ABSTRACT Since the Global Financial Crisis, Italy has become (again) a country of emigration for young people, with over one million Italians aged 18–34 living abroad [Fondazione Migrantes, ed. 2019. Rapporto Italiani nel Mondo 2019. Roma: Tau Editrice]. As the country of the ‘long family’, transitions to adulthood in Italy feature a distinctive, prolonged and late move out of the parental home. Transnational mobility thus provides not only an escape from high youth unemployment and economic stagnation, but allows young Italians to craft new ways to make an independent adult life. Drawing on in-depth interviews with 25 young Italians in Australia, we show how transnational mobility intersects with transitions to adulthood, focusing on experiences of independent dwelling and career trajectories in a unique, non-EU context. We argue that trajectories towards adulthood can be altered, anticipated, delayed and suspended by transnational mobility, and that young Italians actively renegotiate family expectations and migration requirements as they build ‘adult’ lives.
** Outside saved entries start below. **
NiMo on an Al2O3 substrate by ML-r²SCAN (remark: a learned potential made the glass) → work per unit area to separate the interface without relaxation 1.81 J/m²
amorphous GeTeS (atomic ratio Ge:Te:S = 18:72:10) by ML-r2SCAN with HSE06's shift (remark: a learned potential made the glass; this method failed a lab check) → estimated optical band gap (Tauc) 0.67 eV
amorphous Ge25.5Y9.4O65.1 by ML-r2SCAN+rVV10 (remark: a learned potential made the glass) → E 77 GPa
GaSb/In0.5625Al0.4375As on In0.8125Al0.1875P(001) by ML-HSE06+SOC (remark: this method failed a lab check) → valence band offset E_v(GaSb) − E_v(In0.5625Al0.4375As) 1.15 eV
GaAlS3 (Ama2), neutral S vacancy, S-rich by ML-HSE06+D3 → E_f 2.38 eV
rhombohedral RbErS2 (10-14)/trigonal GaAsO4 (0001) interface by ML-r2SCAN+rVV10 with HSE06 band edges (remark: 4f levels left out) → valence band offset E_v(RbErS2) − E_v(GaAsO4) 2.95 eV
Nb(110) on Bi2O3(−101) (bismite structure) by ML-r2SCAN+rVV10 with HSE06 band edges → Schottky barrier Φ_n 1.16 eV
CoBAsO4(OH)2 (P3121, #152) by ML-r2SCAN+U → bulk modulus B 86 GPa
amorphous S51Ti49 oxide by ML-HSE06 (remark: a learned potential made the glass) → estimated electronic band gap taking tail states into account 3.98 eV
lithium zinc tin sulfide (Li2ZnSnS4) (Pmn21, #31), temperature: 300 by ML-r²SCAN → isotope-pure κ_ph at T = 300 K, averaged over directions (BTE, r2SCAN) 9.3 W/mK
film of TiTe on ZnO (0001) by ML-r2SCAN with HSE06 band edges (remark: this method failed a lab check) → Schottky barrier Φ_n -0.75 eV
cesium strontium hydride (Cs2SrH4) (Cmce, #64), (111) surface by ML-r2SCAN+rVV10 → specific surface energy 0.30 J/m²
Approximate values from a learned model for known or invented materials

At the ML-r²SCAN+U level, CrGe(PO4)2 (space group P21/m) shows a distance to the next conduction band of its spin of 0.59 eV.

According to ML-r²SCAN, CuSe₃O₉ (space group Cc, No. 9) has a distance to the next conduction band of its spin of 0.01 eV.

At the ML-r²SCAN+rVV10 level, RuTl₂Br₅Cl (space group I4mm, No. 107) shows a distance to the next conduction band of its spin of 0.01 eV.

According to ML-r²SCAN+U, SrNiSe₂O₈ (space group R3̄, No. 148) has a distance to the next conduction band of its spin of 0.62 eV.

At the ML-r²SCAN level, Mo₂LaO₇F (space group P2/c, No. 13) shows a distance to the next conduction band of its spin of 0.02 eV.

According to ML-r²SCAN, V₃SbP₆O₂₄ (space group P1, No. 1) has a distance to the next conduction band of its spin of 0.02 eV.

At the ML-r²SCAN+U level, Ni₂SrCs₃F₉ (space group P1̄, No. 2) shows a distance to the next conduction band of its spin of 0.02 eV.

At the ML-r²SCAN+rVV10 level, CrBi₂Cs₂S₆ (space group P1, No. 1) shows a distance to the next conduction band of its spin of 0.35 eV.

At the ML-r²SCAN+U level, MoCsF₆ (space group Immm, No. 71) shows a distance to the next conduction band of its spin of 0.02 eV.

At the ML-r²SCAN level, YCe₃Na₄Se₈ (space group R3̄m, No. 166) shows a distance to the next conduction band of its spin of 0.01 eV.

According to ML-r²SCAN, CuYCaS₃ (space group Cmcm, No. 63) has a distance to the next conduction band of its spin of 0.28 eV.

According to ML-r²SCAN+U, V₂AlLiO₄ (space group P2/m, No. 10) has a distance to the next conduction band of its spin of 0.52 eV.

While Australia’s relative economic stability provides opportunities for transitions ‘blocked’ in Italy, both adulthood and settlement are seldom fixed arrival points, and young people flexibly reconfigure their pathways as they navigate a complex immigration policy environment. Further, despite the freedom that considerable distance from family provides, transnational intergenerational relationships remain an important influence.